ABSTRACT

The novel with which we are now going to deal I regard as the greatest work that Thackeray did. Though I do not hesitate to compare himself with himself, I will make no comparison between him and others; I therefore abstain from assigning to Esmond any special niche among prose fictions in the English language, but I rank it so high as to justify me in placing him among the small number of the highest class of English novelists. Much as I think of Barry Lyndon and Vanity Fair, I cannot quite say this of them; but, as a chain is not stronger than its weakest link, so is a poet, or a dramatist, or a novelist to be placed in no lower level than that which he has attained by his highest sustained flight. The excellence which has been reached here Thackeray achieved, without doubt, by giving a greater amount of forethought to the work he had before him than had been his wont.

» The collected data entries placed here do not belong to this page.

Computed values

According to PET-OMat-S+D3(BJ) (machine-learned potential), Ba2ZrTiO6 (Fm-3m) (+1% uniaxial strain along [110]) has an energy relative to the unstrained structure of 1.065 meV per atom and a longitudinal stress in uniaxial tension (+) or compression (−) of 2.449 GPa.
At the SevenNet-0 (machine-learned potential) level, cubic calcium metavanadate (CaV2O6) (Fm-3m) (keeping the CaTa2O6 lattice) shows a v_L (polycrystal) of 7.446 km s⁻¹, a S-wave velocity of the polycrystalline material of 4.338 km s⁻¹ and a Debye temperature from elastic constants of 596.1 K.
At the GGA-PBEsol level, hcp metallic silver shows a density of states N(E) averaged over approximately E_F ± 0.2 eV of 0.279 states/eV per atom and a Fermi velocity averaged over the Fermi surface of 13.37 10⁵ m/s.
At the GGA-PBEsol level, tetragonal AgBiBr5Cs2I (I4mm) shows an a-axis lattice constant of 7.937 Å, a cell parameter along the c axis of 11.51 Å, a calculated density of 5.079 g/cm³, a mean nearest-neighbour distance of 3.021 Å, a distance from bromine to the closest atom in its first coordination shell of 2.726 Å and a distance from Br to its farthest first-shell neighbor of 2.872 Å.
At the GGA-PBEsol level, cochromite (cobalt(II) chromite) shows an a-axis lattice constant of 8.287 Å, a calculated density of 5.297 g/cm³ and a mean nearest-neighbour distance of 1.961 Å. When it is measured, a = 8.34 Å (H1_1 (spinel type), diffraction) and the density is 5.14 g/cm³ (298 K).
According to MACE-MPA-0 (machine-learned potential), LuTiAl2O6 (P4/mmm) (remark: without LO-TO splitting) has a top zone-centre optical mode of 842 1/cm.
At the r2SCAN+SOC level, trigonal Ge7KNa (P3m1) (remark: doubtful) shows a density of states N(E) averaged over approximately E_F ± 0.2 eV of 0.228 states/eV per atom.
At the PET-MAD-S 1.6+D3(BJ) (machine-learned potential) level, tetragonal HgMgS2 (P-4m2) shows a lowest q = 0 optical phonon frequency ν_opt (minus sign if imaginary) of 52.12 1/cm.
According to DFT-LDA, trigonal Al2NP (P3m1) has a lowest q = 0 optical phonon frequency ν_opt (minus sign if imaginary) of 147.4 1/cm.
According to DFT-LDA, hexagonal magnesium silicon nitride (MgSiN2) (P-6m2) has a density of states N(E) averaged over approximately E_F ± 0.2 eV of 0.588 states/eV per atom and a Fermi velocity averaged over the Fermi surface of 2.111 10⁵ m/s.
At the r²SCAN level, monoclinic O3Sn2Zn (C2/m) (biaxially strained by +3% in the (001) plane, cell otherwise fixed) (remark: doubtful) shows an energy relative to the unstrained structure of 12.78 meV per atom.
At the PET-OMat-S (machine-learned potential) level, orthorhombic CoFe2Mn (Pmmm) (remark: without LO-TO splitting) shows a top zone-centre optical mode of 244 1/cm.
According to GGA-PBE, orthorhombic C5HfTa2V2 (Immm) (biaxially strained by +1.6% in the (010) plane, cell otherwise fixed) (remark: doubtful: the k-mesh, or the interpolation on it, may be too coarse) has a density of states N(E) averaged over approximately E_F ± 0.2 eV of 0.390 states/eV per atom.
According to GGA-PBEsol, monoclinic zinc tin trioxide (ZnSnO3) (C2/m) has an electron band mass of 0.17 m₀.
According to DFT-LDA, orthorhombic GeS3Sc2Te (Imm2) ((001) in-plane biaxial strain of +1.2%) has a mean atomic volume of 21.6 Å³ per atom.
At the GGA-PBEsol level, AgNi4In (P-6m2) (on the lattice of AgCu4In) shows a mean nearest-neighbour distance of 2.509 Å and an average first-shell bond length around the Ni site of 2.744 Å.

[DFT-r2SCAN] orthorhombic HfPt₂Zn₂ (Fddd, no. 70): Drude plasma energy ħΩ_p = 2.33 eV, rms electron group velocity at EF = 4.64 ×10⁵ m/s, figure of merit ρ0λ = 44.2 ×10⁻¹⁶ Ω m², minimum plasma frequency = 1.96 eV, maximum plasma frequency = 2.57 eV, ρλ along the most favorable axis = 37.3 ×10⁻¹⁶ Ω m²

When we were young we used to be told, in our house at home, that ‘elbow-grease’ was the one essential necessary to getting a tough piece of work well done. If a mahogany table was to be made to shine, it was elbow-grease that the operation needed. Forethought is the elbow-grease which a novelist,—or poet, or dramatist,—requires. It is not only his plot that has to be turned and re-turned in his mind, not his plot chiefly, but he has to make himself sure of his situations, of his characters, of his effects, so that when the time cornes for hitting the nail he may know where to hit it on the head,—so that he may himself understand the passion, the calmness, the virtues, the vices, the rewards and punishments which he means to explain to others,—so that his proportions shall be correct, and he be saved from the absurdity of devoting two-thirds of his book to the beginning, or two-thirds to the completion of his task. It is from want of this special labour, more frequently than from intellectual deficiency, that the tellers of stories fail so often to hit their nails on the head. To think of a story is much harder work than to write it. The author can sit down with the pen in his hand for a given time, and produce a certain number of words. That is comparatively easy, and if he have a conscience in regard to his task, work will be done regularly. But to think it over as you lie in bed, or

walk about, or sit cosily over your fire, to turn it all in your thoughts, and make the things fit,—that requires elbow-grease of the mind. ‘The arrangement of the words is as though you were walking simply along a road. The arrangement of your story is as though you were carrying a sack of flour while you walked. Fielding had carried his sack of flour before he wrote Tom Jones, and Scott his before he produced Ivanhoe. So had Thackeray done,—a very heavy sack of flour,—in creating Esmond. In Vanity Fair, in Pendennis, and in The Newcomes, there was more of that mere wandering in which no heavy burden was borne. The richness of the author’s mind, the beauty of his language, his imagination and perception of character are all there. For that which was lovely he has shown his love, and for the hateful his hatred; but, nevertheless, they are comparatively idle books. His only work, as far as I can judge them, in which there is no touch of idleness, is Esmond. Barry Lyndon is consecutive, and has the well-sustained purpose of exhibiting a finished rascal; but Barry Lyndon is not quite the same from beginning to end. All his full-fledged novels, except Esmond, contain rather strings of incidents and memoirs of individuals, than a completed story. But Esmond is a whole from beginning to end, with its tale well told, its purpose developed, its moral brought home,—and its nail hit well on the head and driven in.